Fraser's effort to shift the blame away from religion and more towards politics naturally opens the door to blaming the west and its history of interventions in the Middle East – especially the military kind. While it's important to consider the effects of western policies, this shouldn't obscure the fact that the roots of the problem lie primarily in the Middle East and the way it has been governed over many years.
Critical self-examination is desirable and necessary but it needs to be done carefully and judiciously. Arab regimes and their supporters like nothing better than to hear westerners blaming the west because it removes the need for any self-examination of their own.
While asserting that western intervention is "a part of the cause of the horror that continues to unfold" Fraser doesn't provide a supporting argument. He doesn't say how big a part he thinks intervention has played, or in what ways it has contributed.
Although there is probably some truth in Fraser's assertion it is not self-evidently true and, if we look at specific cases, it's often difficult to see a direct causal link between western policies/interventions and events on the ground. The recent suicide bombings at mosques in Kuwait, Saudi Arabia and Yemen are one example.
The chaos in Libya is often blamed on western military intervention but the same cannot be said of Syria, where many people now blame non-intervention instead. Iraq might seem a more persuasive case but even there it's arguable that the current turmoil is due more to Saddam Hussein's removal than the fact that he was removed by Americans.

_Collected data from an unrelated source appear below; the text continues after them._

Task: estimate the ML model of a dielectric-dependent hybrid with spin–orbit coupling result for BiScO3/Ba0.5Pb0.5HfO3 on SrTiO3(001) (remark: this method failed a lab check).
Answer: electron barrier from the first layer into the second -0.06 eV

Q: What does an ML model of a dielectric-dependent hybrid with spin–orbit coupling give for the junction between β-Al₀.₂₅In₀.₂₅Ga₁.₅O₃ and β-Al₁.₅Ga₀.₅O₃, strained to β-AlGaO₃ (001) (remark: this method failed a lab check)?
A: The electron barrier from the first layer into the second is 1.43 eV.

Task: estimate the ML model of a dielectric-dependent hybrid with spin–orbit coupling result for the junction between LaGaO₃ and Ca₀.₅Pb₀.₅SnO₃, strained to K₀.₅Ag₀.₅Nb₀.₇₅Sb₀.₂₅O₃ (001) (remark: this method failed a lab check).
Answer: electron barrier from the first layer into the second -1.40 eV

Q: What does an ML model of a dielectric-dependent hybrid with spin–orbit coupling give for the junction between BiAl₀.₅Sc₀.₅O₃ and AgNbO₃, strained to BiAl₀.₅Sc₀.₅O₃ (001) (remark: this method failed a lab check)?
A: The electron barrier from the first layer into the second is -1.12 eV.

Q: What does an ML model of a dielectric-dependent hybrid with spin–orbit coupling give for β-Al0.5In0.25Ga1.25O3/β-Al1.5In0.5O3 on β-Ga2O3(−201) (remark: this method failed a lab check)?
A: The electron barrier from the first layer into the second is 0.73 eV.

Q: What does an ML model of a dielectric-dependent hybrid with spin–orbit coupling give for the junction between LaAl₀.₅In₀.₅O₃ and LaAl₀.₂₅Y₀.₇₅O₃, strained to NdScO₃ (001) (remark: this method failed a lab check)?
A: The electron barrier from the first layer into the second is 0.55 eV.

Task: estimate the ML model of a dielectric-dependent hybrid with spin–orbit coupling result for the junction between CaSnSe₃ and K₀.₅Na₀.₅TaO₃, strained to PrScO₃ (001) (remark: this method failed a lab check).
Answer: electron barrier from the first layer into the second 0.28 eV

Q: What does an ML model of a dielectric-dependent hybrid with spin–orbit coupling give for YScO3/Ba0.5Pb0.5Hf0.25Ti0.75O3 on NaTaO3(001) (remark: this method failed a lab check)?
A: The electron barrier from the first layer into the second is -3.44 eV.

Task: estimate the ML model of a dielectric-dependent hybrid with spin–orbit coupling result for the junction between PbHf₀.₂₅Sn₀.₇₅O₃ and LaScO₃, strained to KTa₀.₇₅Sb₀.₂₅O₃ (001) (remark: this method failed a lab check).
Answer: electron barrier from the first layer into the second 2.39 eV

Task: estimate the ML model of a dielectric-dependent hybrid with spin–orbit coupling result for the junction between β-Al₁.₂₅In₀.₂₅Ga₀.₅O₃ and β-Al₁.₅In₀.₅O₃, strained to β-Ga₂O₃ (010) (remark: this method failed a lab check).
Answer: electron barrier from the first layer into the second 0.06 eV

Task: estimate the ML model of a dielectric-dependent hybrid with spin–orbit coupling result for the junction between BiInO₃ and LaGa₀.₅Sc₀.₅O₃, strained to BiInO₃ (001) (remark: this method failed a lab check).
Answer: electron barrier from the first layer into the second 2.04 eV

Q: What does an ML model of a dielectric-dependent hybrid with spin–orbit coupling give for β-Al0.5In0.5GaO3/β-AlIn0.5Ga0.5O3 on β-In0.25Ga1.75O3(010) (remark: this method failed a lab check)?
A: The electron barrier from the first layer into the second is 0.15 eV.

Q: What does an ML model of a dielectric-dependent hybrid with spin–orbit coupling give for LaScO3/K0.5Na0.5SbO3 on SrTiO3(001) (remark: this method failed a lab check)?
A: The electron barrier from the first layer into the second is -4.04 eV.

Q: What does an ML model of a dielectric-dependent hybrid with spin–orbit coupling give for the junction between β-In₀.₂₅Ga₁.₇₅O₃ and β-Al₁.₂₅In₀.₂₅Ga₀.₅O₃, strained to β-Ga₂O₃ (010) (remark: this method failed a lab check)?
A: The electron barrier from the first layer into the second is 0.98 eV.

Q: What does an ML model of a dielectric-dependent hybrid with spin–orbit coupling give for β-In0.25Ga1.75O3/β-AlIn0.5Ga0.5O3 on β-Al0.75In0.25GaO3(010) (remark: this method failed a lab check)?
A: The electron barrier from the first layer into the second is 0.27 eV.

Task: estimate the ML model of a dielectric-dependent hybrid with spin–orbit coupling result for the junction between Sr₀.₅Pb₀.₅Sn₀.₇₅Ti₀.₂₅O₃ and SrHf₀.₅Sn₀.₅O₃, strained to Sr₀.₅Pb₀.₅Sn₀.₇₅Ti₀.₂₅O₃ (001) (remark: this method failed a lab check).
Answer: electron barrier from the first layer into the second 1.74 eV

Q: What does an ML model of a dielectric-dependent hybrid with spin–orbit coupling give for the junction between BaSnO₃ and Ba₀.₅Sr₀.₅ZrO₃, strained to BaSnO₃ (001) (remark: this method failed a lab check)?
A: The electron barrier from the first layer into the second is 2.60 eV.

Q: What does an ML model of a dielectric-dependent hybrid with spin–orbit coupling give for the junction between β-Ga₂O₃ and β-AlIn₀.₂₅Ga₀.₇₅O₃, strained to β-AlIn₀.₅Ga₀.₅O₃ (2̄01) (remark: this method failed a lab check)?
A: The electron barrier from the first layer into the second is 0.65 eV.

Q: What does an ML model of a dielectric-dependent hybrid with spin–orbit coupling give for β-Al1.25In0.25Ga0.5O3/β-Al1.5In0.5O3 on β-Al1.25In0.5Ga0.25O3(010) (remark: this method failed a lab check)?
A: The electron barrier from the first layer into the second is 0.08 eV.

Q: What does an ML model of a dielectric-dependent hybrid with spin–orbit coupling give for the junction between BaTiO₃ and LaScO₃, strained to Ba₀.₅Pb₀.₅SnO₃ (001) (remark: this method failed a lab check)?
A: The electron barrier from the first layer into the second is 2.72 eV.

Q: What does an ML model of a dielectric-dependent hybrid with spin–orbit coupling give for the junction between SrTiO₃ and Ba₀.₅Sr₀.₅Sn₀.₅Ti₀.₅O₃, strained to BaTiO₃ (001) (remark: this method failed a lab check)?
A: The electron barrier from the first layer into the second is 1.14 eV.

Task: estimate the ML model of a dielectric-dependent hybrid with spin–orbit coupling result for β-Ga2O3/β-Al1.25In0.5Ga0.25O3 on β-Al0.25In0.25Ga1.5O3(001) (remark: this method failed a lab check).
Answer: electron barrier from the first layer into the second 0.49 eV

Q: What does an ML model of a dielectric-dependent hybrid with spin–orbit coupling give for the junction between BaZr₀.₂₅Ge₀.₇₅O₃ and K₀.₅Ag₀.₅Ta₀.₂₅Sb₀.₇₅O₃, strained to K₀.₅Na₀.₅Ta₀.₂₅Nb₀.₇₅O₃ (001) (remark: this method failed a lab check)?
A: The electron barrier from the first layer into the second is -1.17 eV.

Task: estimate the ML model of a dielectric-dependent hybrid with spin–orbit coupling result for the junction between K₀.₅Na₀.₅TaO₃ and BaTi₀.₂₅Ge₀.₇₅O₃, strained to Ba₀.₅Sr₀.₅ZrO₃ (001) (remark: this method failed a lab check).
Answer: electron barrier from the first layer into the second -0.73 eV

Task: estimate the ML model of a dielectric-dependent hybrid with spin–orbit coupling result for the junction between PbZr₀.₇₅Ti₀.₂₅O₃ and BiGaO₃, strained to SrTiO₃ (001) (remark: this method failed a lab check).
Answer: electron barrier from the first layer into the second 0.02 eV

Task: estimate the ML model of a dielectric-dependent hybrid with spin–orbit coupling result for the junction between β-Al₁.₂₅In₀.₂₅Ga₀.₅O₃ and β-Al₀.₇₅In₀.₅Ga₀.₇₅O₃, strained to β-Al₀.₅Ga₁.₅O₃ (2̄01) (remark: this method failed a lab check).
Answer: electron barrier from the first layer into the second -0.62 eV

Q: What does an ML model of a dielectric-dependent hybrid with spin–orbit coupling give for the junction between K₀.₅Na₀.₅TaO₃ and K₀.₅Ag₀.₅NbO₃, strained to Sr₀.₅Pb₀.₅Zr₀.₂₅Sn₀.₇₅O₃ (001) (remark: this method failed a lab check)?
A: The electron barrier from the first layer into the second is -0.69 eV.

Q: What does an ML model of a dielectric-dependent hybrid with spin–orbit coupling give for the junction between YScO₃ and NaSbO₃, strained to KNbO₃ (001) (remark: this method failed a lab check)?
A: The electron barrier from the first layer into the second is -4.04 eV.

Q: What does an ML model of a dielectric-dependent hybrid with spin–orbit coupling give for the junction between SrSnO₃ and Ba₀.₅Pb₀.₅ZrO₃, strained to SrZrO₃ (001) (remark: this method failed a lab check)?
A: The electron barrier from the first layer into the second is 1.32 eV.

Task: estimate the ML model of a dielectric-dependent hybrid with spin–orbit coupling result for the junction between β-Ga₂O₃ and β-AlIn₀.₂₅Ga₀.₇₅O₃, strained to β-Al₀.₅Ga₁.₅O₃ (010) (remark: this method failed a lab check).
Answer: electron barrier from the first layer into the second 0.61 eV

Task: estimate the ML model of a dielectric-dependent hybrid with spin–orbit coupling result for the junction between La₀.₅Bi₀.₅ScO₃ and KNb₀.₇₅Sb₀.₂₅O₃, strained to PrScO₃ (001) (remark: this method failed a lab check).
Answer: electron barrier from the first layer into the second -1.63 eV

Task: estimate the ML model of a dielectric-dependent hybrid with spin–orbit coupling result for the junction between PbZr₀.₂₅Ti₀.₇₅O₃ and CaHfO₃, strained to GdScO₃ (001) (remark: this method failed a lab check).
Answer: electron barrier from the first layer into the second 2.92 eV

Saddam, Gaddafi and the Assads all constructed their regimes on the "aprés moi le déluge" principle as a survival strategy: attempt to overthrow them and mayhem would be sure to follow. What we see now in Libya, Syria and Iraq is mainly a result of that. Regardless of who is actually involved in toppling these regimes, the outcome is likely to be the same.
There is, however, a general problem with Fraser's article and others like it. Constantly returning to the perils of military intervention highlights the inadequacy of much leftist thinking about the Middle East and obstructs the development of a more rounded analysis of western policy and the other ways it causes damage in the region.
What needs to be challenged above all else is the idea – much cherished by western governments – that maintaining stability should be their most important policy goal in the Middle East. In practice this actually leads to instability by creating political and social stagnation. Maintaining stability, as conceived by western governments, also means getting into bed with Gulf monarchies which are the region’s main counter-revolutionary forces and, of course, the main purveyors of religious bigotry. In the long run this can only make things worse – both for the west and the Middle East.